Relations between Meteorology and Ozone in the Lake Michigan Region

Abstract
The field program phase of the Lake Michigan Ozone Study (LMOS) took place during the summer of 1991. Observed ozone concentrations and weather variables have been analyzed for the Lake Michigan region and the eastern United States for four 1991 LMOS ozone episodes covering 21 days. It is found that all LMOS episodes are associated with large polluted regions with dimensions of 1000–2000 km, located on the western side of high pressure systems centered over the eastern United States. Consequently, the air coming into the LMOS region contains significant amounts of ozone, haze, and other pollutants advected along trajectories with anticyclonic curvature originating in upwind source regions from St. Louis, through the Ohio River valley, and into the northeast megalopolis. The local sources in the Gary-Chicago-Milwaukee region then add to this already polluted air mass, where concentrations are influenced by the strong stability of the boundary layer over Lake Michigan and the associated lake-land-breeze circulations.
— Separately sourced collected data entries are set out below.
| crystal | symmetry | method | result |
|---|---|---|---|
| WMo2Fe3Ge3 | P3m1 | HSE06 with spin-orbit coupling | energy gap E_g from HSE06 with spin-orbit interaction 0.61 eV |
| cubic MgHg3Te4 (magnesium mercury telluride) | P-43m, #215 | HSE06 with spin-orbit coupling | energy gap E_g from HSE06 with spin-orbit interaction 0.47 eV; E_inv (HSE06, negative for inverted bands) 0.47 eV |
| tetragonal Cd4PoTe3 | I-42m, #121 | HSE06 with spin-orbit coupling | energy gap E_g from HSE06 with spin-orbit interaction 0.73 eV; E_inv (HSE06, negative for inverted bands) 0.74 eV |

Simulation summary

r2SCAN shifted to the HSE06 gap with spin–orbit coupling run on NaBiCd2O4 in I-4m2 finished: refractive index at 589 nm (E ⊥ c) = 2.61, RI at 589 nm (along c) = 2.80
r²SCAN run on AmHP4O12 in P-1 finished: average Bader charge of Am = 2.33 e, average Bader charge of H = 0.68 e, average Bader charge of P = 3.89 e, average Bader charge of O = -1.55 e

First-principles data

Y3NbO7 (P-1), (102) surface, ending in O over O and O, from the bulk band edges by DFT-r2SCAN → ionization potential 6.7 eV
orthorhombic gadolinium orthoaluminate(001) slab, 2 O termination above O by DFT-r2SCAN → filled surface states above valence top 0.45 eV, empty surface states below conduction bottom 0.47 eV, tensile surface stress averaged over directions 3.5 N/m
Sc2Se2S (C2/m, monoclinic), V_{Se} by DD-RSH-CAM (remark: further charges may be stable) → transition level above valence band (+2/+1) 1.75 eV, transition level below conduction band (+2/+1) 0.05 eV, transition level above valence band (+1/0) 1.79 eV, transition level below conduction band (+1/0) 0.01 eV
SrCaCuSi3 (Fmmm), (111) surface, ending in 2 Si over SrCa by DFT-r2SCAN → outer atoms move out from slab middle (Si) -0.17 Å
Sr3Zn2In4(100) slab (C2/m, monoclinic), a half-occupied layer of Sr termination above In by DFT-r2SCAN → tensile surface stress averaged over directions 0.1 N/m
TbAl2Si2(10-10) slab (P-3m1, trigonal), a half-occupied layer of Tb termination above AlSi by DFT-r2SCAN → tensile surface stress averaged over directions 0.9 N/m
Ca2YGa8(010) slab (Immm, orthorhombic), Ca2YGa8 termination above Ca2YGa8 by DFT-r2SCAN → outer atoms move out from slab middle (Ca) -0.03 Å, outer atoms move out from slab middle (Y) -0.34 Å
Ba3Mo2O2(PO4)4 (P-1) by r2SCAN+U → formation energy -2.8 eV per atom
Ba3SnO (Imma), (101) surface, ending in half a plane of Ba over Ba2Sn2 by r2SCAN+rVV10 → work function 2.3 eV
EuSnP (P4/nmm), neutral Sn vacancy, Sn-rich by r2SCAN+rVV10 → formation energy 1.5 eV
spinel trisilicon tetranitride, V_{N} by r2SCAN with HSE06 band edges → transition level above valence band (0/-1) 4.66 eV, transition level below conduction band (0/-1) 0.09 eV
titanium(IV) oxide-II(001) slab, O termination above Ti by DFT-r2SCAN → filled surface states above valence top 0.20 eV, tensile surface stress averaged over directions 0.4 N/m
MgMnRh4Ga2 (P4/mmm), (100) surface, ending in MnRh2Ga over MgRh2Ga and, on the other side, ending in MgRh2Ga over MnRh2Ga by DFT-r2SCAN → mean surface energy 1.90 J/m², mean tensile surface stress averaged over directions 2.4 N/m
aluminium orthophosphate-31(10-10) slab, O (out of 4 O) termination above AlPO, O, 3 O (out of 4 O) and AlPO3 by DFT-r2SCAN → filled surface states above valence top 3.10 eV, empty surface states below conduction bottom 0.67 eV, tensile surface stress averaged over directions 0.2 N/m
V3Mn2Ru(001) slab (P4/mmm, tetragonal), a half-occupied layer of Ru termination above V by DFT-r2SCAN → tensile surface stress averaged over directions 2.3 N/m
Sr3Pd3Zn(100) slab (Cmcm, orthorhombic), Sr3Pd3Zn termination above Sr3Pd3Zn by DFT-r2SCAN → outer atoms move out from slab middle (Zn) -0.24 Å
rock-salt VN (Fm-3m), dilute Zn solute by DFT-r2SCAN (remark: it replaces V; with a chemical potential of -1.42 eV for the replaced atom) → heat of solution from its element 1.36 eV
2H-silver cobaltite (P63/mmc, hexagonal), Li_{Ag}, defect formation energy minimized over growth conditions by r2SCAN with HSE06 band edges → formation energy with Fermi level at valence band top (charge 0) 1.31 eV
LiNb6Cl19 (Pmma, orthorhombic), V_{Nb}, Wyckoff 4j, x = 0.19, y = 0.5, z = 0.28 by DFT-HSE06 (remark: further charges may be stable) → transition level above valence band (0/-1) 1.24 eV, transition level below conduction band (0/-1) 0.44 eV
barium diselenide(20-1) slab (C2/c, monoclinic), Se termination above Ba, from the bulk band edges by r2SCAN+rVV10 → ionization potential 4.2 eV
V0.5Cr0.5B2 (P6/mmm), random alloy by DFT-r2SCAN → volume 8 Å³ per atom
Ca2AgBiS4 (Fmm2) by r2SCAN with HSE06 band edges → p type limit above valence band 0.55 eV
GdAuIn (P-62m), (11-21) surface, ending in 2 Au over 2 Gd by DFT-r2SCAN → work function 3.5 eV
Tl2GeTeO6 (R3, rhombohedral) by r2SCAN+rVV10 → layer electron affinity 2.39 eV, layer thickness between outermost nuclei 5.34 Å, layer strain when freed -0.3 %, layer spacing in the crystal 7.27 Å, shortest contact between layers 3.53 Å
compound & space group & case & theory & remark & result \\
\hline
Na$_2$IrF$_6$ & No. 162 & - & HISS & - & volume 13.4 Å3/atom \\
In4P2BiSb & Pmm2 & -1.5% uniaxial strain along [100] & PBEsol & doubtful: the k-mesh, or the interpolation on it, may be too coarse & elastic strain energy 1.458 meV per atom; applied uniaxial stress (σ > 0 for tension) -0.825 GPa \\
MoOBr$_2$ & No. 12 & under biaxial strain of +1.2% in the (100) plane & r2SCAN+rVV10 & - & theoretical energy band gap 0.00 eV \\
MgCdScN & Pm & Pm order with 33% unlike pairs & HSE06 & - & theoretical energy band gap 0.28 eV \\
PdSe5 & C2/m & - & RPA@r2SCAN & doubtful: it includes the strain energy of another functional's geometry & formation energy -0.07 eV atom⁻¹ \\
MnFe3Pd3Ni & Pmm2 & - & PBEsol & - & D(E) averaged from about 0.2 eV below to about 0.2 eV above E$_F$ 0.696 states/eV per atom; DOS spin polarization near E$_F$ -54.31 %; highest spin moment of any atom 3.420 μB \\
MnCo2Pb & Fm-3m & -1.5% uniaxial strain along [001] & SevenNet-0 (machine-learned potential) & - & volume 14.2 Å3/atom \\
EuGe2-type BaSi$_2$ & - & under uniaxial strain of -2% in the [1$\bar{1}$00] direction & PBEsol & - & D(E) averaged from about 0.2 eV below to about 0.2 eV above E$_F$ 0.355 states/eV per atom; avg. Fermi velocity v$_F$ 5.953 10⁵ m/s; elastic strain energy 2.973 meV per atom; applied uniaxial stress (σ > 0 for tension) -1.839 GPa \\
{"formula": "Ta3Sn", "sg": "Pm-3n", "xc": "MACE-MPA-0 (machine-learned potential)", "energy of formation [eV per atom]": -0.1}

However, the magnitudes of ozone concentrations in the LMOS region are often quickly and significantly reduced by rain and by fronts, which are present in some portion of the domain during nearly all of the days that were studied. The portion of the urban ozone plume that is not influenced by rain and fronts is observed to be advected into rural areas at downwind distances of 100–200 km or more from Chicago, and often has concentrations higher than those in Chicago. Whether maximum concentrations are located on the western or the eastern shoreline of Lake Michigan depends on whether winds have an easterly or westerly component.